Actions to take ->
- A) According to the passage on the history of cryptography, at which university department did Whitfield Diffie and Martin Hellman do their research?
- B) List the four subjects, the last of them a general one, that the passage on the history of cryptography says newly graduated mathematicians, computer scientists and logicians would find excellent jobs researching.

Quoted passage ->
- - - - - - -
For thousands of years the art of encryption consisted in hiding one secret from the enemy. By gaining access to this secret the opponent could decode the message and, perhaps, future messages encoded using the same key. Many complicated secret encodings were created, like the Vigenère cipher where the secret alphabet would change among several pages of possible alphabets.
The Nazis created a fabulous machine called Enigma, which would use a complex mechanical system of rotors to produce very strong encryption in the age before computers. In fact modern electronic computers were researched and developed greatly by Alan Turing and a team of allied codebreakers at Bletchley Park during the wartime efforts to break Enigma! Cryptography is at the heart of Computer Science and has been a major driving force for computer development throughout the years. Today games and entertainment are likely the greatest drivers of innovation, but cryptography will never lose its place at the birth of the computer.
Breaking cryptography, then, for hundreds of years boiled down to guessing a key. But modern computers can break any historical cryptographic key in minutes. All a computer has to do is try billions of combinations. Since this was impossible up until WWII, such crypto systems were considered secure. For example, a Vigenère cipher could take a lifetime to break using pencil and paper.
Using a modern computer, all possible Vigenère alphabets would be tested in seconds and the secret code revealed. It was clear that against modern computers more would be needed than the clever combinatorial mechanisms of the past. Computers are applied math, and advanced math would be needed to keep computers from breaking codes.
This was the reality of cryptanalysis post World War II – math was the new weapon against programmable computers. Intelligence agencies quickly shifted more and more resources towards math geeks fresh out of top universities. Newly graduated mathematicians, computer scientists and logicians would find excellent jobs researching number theory, cryptography, abstract algebra and correlated subjects. It was the dream job for any geek, to play with the world’s greatest computers and do what they loved the most, cryptographic research.
It was in this historical context that Whitfield Diffie and Martin Hellman researched cryptography at the Electrical Engineering Department of Stanford University.
After years of hard work, they finally published what is now considered a classic paper in cryptographic research entitled “New Directions in Cryptography”. The need for a new kind of cryptographic system was highlighted right on the first paragraph of their text:
“Widening applications of teleprocessing have given rise to a need for new types of cryptographic systems, which minimize the need for secure key distribution channels and supply the equivalent of a written signature. This paper suggests ways to solve these currently open problems.”
- - - - - - -
Exercise data ->
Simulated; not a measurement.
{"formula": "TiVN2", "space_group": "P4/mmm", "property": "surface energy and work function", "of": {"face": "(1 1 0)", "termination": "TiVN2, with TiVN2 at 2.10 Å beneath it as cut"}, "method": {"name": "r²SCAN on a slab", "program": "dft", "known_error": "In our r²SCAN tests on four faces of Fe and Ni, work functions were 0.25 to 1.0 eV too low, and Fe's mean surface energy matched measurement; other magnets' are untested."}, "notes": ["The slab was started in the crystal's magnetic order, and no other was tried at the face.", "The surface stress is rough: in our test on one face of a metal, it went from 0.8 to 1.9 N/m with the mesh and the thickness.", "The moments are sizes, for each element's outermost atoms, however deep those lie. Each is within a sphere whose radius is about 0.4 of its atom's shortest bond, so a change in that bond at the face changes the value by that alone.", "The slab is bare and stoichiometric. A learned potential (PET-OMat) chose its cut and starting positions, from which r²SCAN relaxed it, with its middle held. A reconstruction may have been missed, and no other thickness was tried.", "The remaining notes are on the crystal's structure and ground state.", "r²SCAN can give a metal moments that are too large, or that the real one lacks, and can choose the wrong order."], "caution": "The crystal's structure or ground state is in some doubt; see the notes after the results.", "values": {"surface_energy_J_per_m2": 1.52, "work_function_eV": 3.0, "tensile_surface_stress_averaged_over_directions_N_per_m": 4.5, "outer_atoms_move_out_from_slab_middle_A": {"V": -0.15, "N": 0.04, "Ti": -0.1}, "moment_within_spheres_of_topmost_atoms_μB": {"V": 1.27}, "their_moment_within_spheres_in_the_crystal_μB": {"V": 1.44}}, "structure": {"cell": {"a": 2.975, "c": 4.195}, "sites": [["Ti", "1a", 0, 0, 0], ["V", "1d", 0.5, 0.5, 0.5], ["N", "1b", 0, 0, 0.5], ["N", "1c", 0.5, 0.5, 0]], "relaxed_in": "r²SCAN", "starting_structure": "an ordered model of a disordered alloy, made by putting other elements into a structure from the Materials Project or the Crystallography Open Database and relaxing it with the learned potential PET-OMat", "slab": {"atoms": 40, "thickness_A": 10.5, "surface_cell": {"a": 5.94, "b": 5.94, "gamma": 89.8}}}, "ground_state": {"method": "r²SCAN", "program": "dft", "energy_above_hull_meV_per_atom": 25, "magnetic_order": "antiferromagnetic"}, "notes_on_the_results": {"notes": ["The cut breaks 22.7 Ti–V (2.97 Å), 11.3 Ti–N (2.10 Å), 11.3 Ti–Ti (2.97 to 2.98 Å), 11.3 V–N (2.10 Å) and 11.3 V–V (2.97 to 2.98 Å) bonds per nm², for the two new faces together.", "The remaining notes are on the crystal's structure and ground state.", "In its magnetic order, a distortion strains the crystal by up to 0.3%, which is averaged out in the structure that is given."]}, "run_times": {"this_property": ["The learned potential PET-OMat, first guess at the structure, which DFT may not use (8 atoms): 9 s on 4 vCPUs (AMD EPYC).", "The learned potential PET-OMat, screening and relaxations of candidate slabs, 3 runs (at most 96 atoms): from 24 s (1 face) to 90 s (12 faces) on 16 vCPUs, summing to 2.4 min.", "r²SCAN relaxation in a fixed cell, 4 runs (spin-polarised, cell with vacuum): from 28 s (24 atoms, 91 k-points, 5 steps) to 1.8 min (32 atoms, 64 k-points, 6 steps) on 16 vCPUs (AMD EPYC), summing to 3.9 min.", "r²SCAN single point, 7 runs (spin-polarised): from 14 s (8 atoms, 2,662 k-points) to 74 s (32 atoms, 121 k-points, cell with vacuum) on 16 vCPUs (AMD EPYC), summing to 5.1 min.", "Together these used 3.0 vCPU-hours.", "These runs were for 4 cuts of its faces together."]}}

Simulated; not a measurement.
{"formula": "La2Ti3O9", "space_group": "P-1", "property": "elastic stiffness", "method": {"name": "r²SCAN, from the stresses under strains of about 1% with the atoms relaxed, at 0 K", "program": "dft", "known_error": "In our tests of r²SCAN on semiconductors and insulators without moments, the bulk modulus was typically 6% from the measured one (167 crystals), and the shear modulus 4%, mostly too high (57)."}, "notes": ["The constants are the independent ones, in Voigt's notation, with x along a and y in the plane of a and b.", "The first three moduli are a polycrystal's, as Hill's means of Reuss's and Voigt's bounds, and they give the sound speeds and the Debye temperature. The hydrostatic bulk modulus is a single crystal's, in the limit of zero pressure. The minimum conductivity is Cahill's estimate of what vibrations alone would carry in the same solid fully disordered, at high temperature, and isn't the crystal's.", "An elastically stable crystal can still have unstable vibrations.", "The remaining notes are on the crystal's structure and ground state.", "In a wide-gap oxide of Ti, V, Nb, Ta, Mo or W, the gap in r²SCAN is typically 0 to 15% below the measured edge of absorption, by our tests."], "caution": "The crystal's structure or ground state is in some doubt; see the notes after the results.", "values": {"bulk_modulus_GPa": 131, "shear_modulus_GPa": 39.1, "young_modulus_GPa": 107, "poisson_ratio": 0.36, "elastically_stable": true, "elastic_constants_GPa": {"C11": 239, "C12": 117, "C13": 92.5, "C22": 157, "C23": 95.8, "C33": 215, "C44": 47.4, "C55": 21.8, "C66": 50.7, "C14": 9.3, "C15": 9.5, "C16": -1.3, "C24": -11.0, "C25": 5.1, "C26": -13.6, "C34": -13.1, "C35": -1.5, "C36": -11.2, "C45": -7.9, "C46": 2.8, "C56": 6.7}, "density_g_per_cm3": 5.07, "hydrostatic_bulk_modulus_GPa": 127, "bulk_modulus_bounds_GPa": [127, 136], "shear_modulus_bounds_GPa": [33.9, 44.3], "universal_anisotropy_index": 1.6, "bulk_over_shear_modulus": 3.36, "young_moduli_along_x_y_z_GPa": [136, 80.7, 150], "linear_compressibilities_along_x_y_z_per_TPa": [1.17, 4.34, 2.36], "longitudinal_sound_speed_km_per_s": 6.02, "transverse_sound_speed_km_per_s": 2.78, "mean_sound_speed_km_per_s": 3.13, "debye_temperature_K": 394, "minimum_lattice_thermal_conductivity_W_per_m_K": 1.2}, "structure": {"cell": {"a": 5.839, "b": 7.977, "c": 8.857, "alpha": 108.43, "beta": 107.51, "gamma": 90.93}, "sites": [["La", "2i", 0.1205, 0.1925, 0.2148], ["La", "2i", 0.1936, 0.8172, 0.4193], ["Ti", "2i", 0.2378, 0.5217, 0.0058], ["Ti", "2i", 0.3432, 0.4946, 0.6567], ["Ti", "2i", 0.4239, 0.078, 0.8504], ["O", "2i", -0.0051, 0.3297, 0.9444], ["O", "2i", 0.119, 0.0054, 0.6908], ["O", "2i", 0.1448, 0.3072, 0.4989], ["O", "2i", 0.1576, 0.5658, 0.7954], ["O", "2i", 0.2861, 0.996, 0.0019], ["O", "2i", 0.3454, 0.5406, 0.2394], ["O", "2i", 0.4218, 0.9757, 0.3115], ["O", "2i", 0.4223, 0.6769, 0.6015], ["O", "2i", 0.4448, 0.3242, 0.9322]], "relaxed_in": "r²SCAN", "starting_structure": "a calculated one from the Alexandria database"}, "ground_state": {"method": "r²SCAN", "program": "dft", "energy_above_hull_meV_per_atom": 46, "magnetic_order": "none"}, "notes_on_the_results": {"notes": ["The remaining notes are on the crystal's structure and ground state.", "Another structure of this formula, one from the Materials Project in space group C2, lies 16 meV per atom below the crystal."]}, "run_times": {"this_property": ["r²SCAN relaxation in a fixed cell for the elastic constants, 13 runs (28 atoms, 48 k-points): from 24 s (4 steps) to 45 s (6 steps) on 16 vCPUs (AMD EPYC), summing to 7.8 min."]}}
- - - - - - -
Solved problems ->
- A) The Electrical Engineering Department of Stanford University.

- B) Number theory, cryptography, abstract algebra and correlated subjects.